My first thought would be to add an extra column to the views that represent the dim and fact tables in the data source. This column would store the Power BI PK as a decimal number. If the db primary key is 2256 then the Power BI primary key would be 2256.1 when originating from the first schema, 2256.2 when originating from the second schema and so on.
Is there a better way to do this? This is probably a common scenario in data warehousing but I have nil experience there.

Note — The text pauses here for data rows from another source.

DFT results

Within PBEsol on HSE06 geometries, interstitial Fe complexed with B at a substitutional site (Fe_{i}–B_{Si}) in elemental silicon (Si) (charge +1, spin 2, about Cs symmetry, nucleus: Si with 1 B at 2.14 Å, 3 Si at 2.37 to 2.45 Å and 1 Fe at 2.64 Å, 2.64 Å from the atom with the most spin) (remark: the isotropic part lacks core polarization) is found to have an isotropic hyperfine constant a(²⁹Si) of -3.71 MHz and a ²⁹Si dipolar hyperfine coupling T (A∥ = a_iso + 2T) of -0.59 MHz.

orthorhombic Ca₂NiRhN₂ (space group #47) | r²SCAN | volume-normalized absorption cross section of a small nanosphere in water (400–700 nm) 31 μm²/μm³ | volume-normalized absorption cross section of a small nanosphere in water (700–1350 nm) 6.5 μm²/μm³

Computed values

MgHgCd2Se4 in I-4, SL with (m, n) = (1, 1); r2SCAN meta-GGA; hole conductivity effective mass (directional harmonic mean): 0.276 m_0
Sr2OTe in P4/nmm; r2SCAN meta-GGA; hole conductivity effective mass (directional harmonic mean): 0.711 m_0
α-gallium nitride; r²SCAN+D4; hole conductivity effective mass (directional harmonic mean): 0.440 m_0 [expt.: hole mass 0.6 m_e (hexagonal, 298 K)]
fergusonite lutetium niobate in C2/c; r2SCAN meta-GGA; hole conductivity effective mass (directional harmonic mean): 1.814 m_0
Zn4S2TeSe in I-4, SL with (m, n) = (1, 1); r2SCAN meta-GGA; hole conductivity effective mass (directional harmonic mean): 0.388 m_0
Cd2HgSe2Te in Imm2; r2SCAN meta-GGA; hole conductivity effective mass (directional harmonic mean): 0.107 m_0
Hg2Mg4S2Te3Se in Cm; DFT (PBEsol) (remark: doubtful: the gap is so narrow that the bands may be inverted); hole conductivity effective mass (directional harmonic mean): 0.131 m_0
zircon-type gadolinium arsenate; r2SCAN meta-GGA (remark: doubtful); hole conductivity effective mass (directional harmonic mean): 2.237 m_0
Y2CS in R3m; SCAN; hole conductivity effective mass (directional harmonic mean): 0.429 m_0
HgCN2 in R-3m; r²SCAN+D3(BJ) (remark: doubtful); hole conductivity effective mass (directional harmonic mean): 0.690 m_0
LiBa2CuO4 in P4/mmm; DFT (PBEsol) (remark: doubtful: the gap is so narrow that the bands may be inverted); hole conductivity effective mass (directional harmonic mean): 1.096 m_0
GeSSe in C2/m; SCAN+rVV10; hole conductivity effective mass (directional harmonic mean): 1.491 m_0
BaSrLa2N2O2 in R3m, 1 + 1 superlattice; DFT (PBEsol); hole conductivity effective mass (directional harmonic mean): 1.496 m_0
PbSnSSe in Cm; rev-vdW-DF2; hole conductivity effective mass (directional harmonic mean): 0.223 m_0
K6OSeS in P3m1, SL with (m, n) = (1, 1); mTASK (remark: doubtful); hole conductivity effective mass (directional harmonic mean): 8.287 m_0
HfTiS4 in P-3m1, SL with (m, n) = (4, 4); r²SCAN+D3(BJ) (remark: doubtful); hole conductivity effective mass (directional harmonic mean): 2.552 m_0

You’re right, if you want the records to be easily individually identifiable and traceable, you should have a unique key before you append records. The best practice would be to do this as far upstream as possible, so if you can alter the SQL views (say, to create a unique primary key with the decimal point as you say or perhaps another unique field), that would be worth a first try. If you can’t alter the SQL views, then compose a new “composite” key in Power BI before you append the tables together (e.g., perhaps by adding the “table name” to the primary key, etc.)
If you’re not going to be using the new “composite” key in any visuals, however, you might want to just not import the primary key at all.
(Hard to offer an opinion without seeing the data, so …)
I did test the proposed solution and it works. For each fact and dim table, I created a view that is a UNION query consolidating data from each site (schema). In the view I added extra columns to represent the primary/foreign key + 0.x. These were aliased as PBI_ID_XXX . In the view I also removed the now unnecessary original PK and FK so as to reduce PBI import size.
After importing in Power BI, I was able to replicate in a table visual a couple of existing legacy Crystal Reports just to test the data. Everything matches.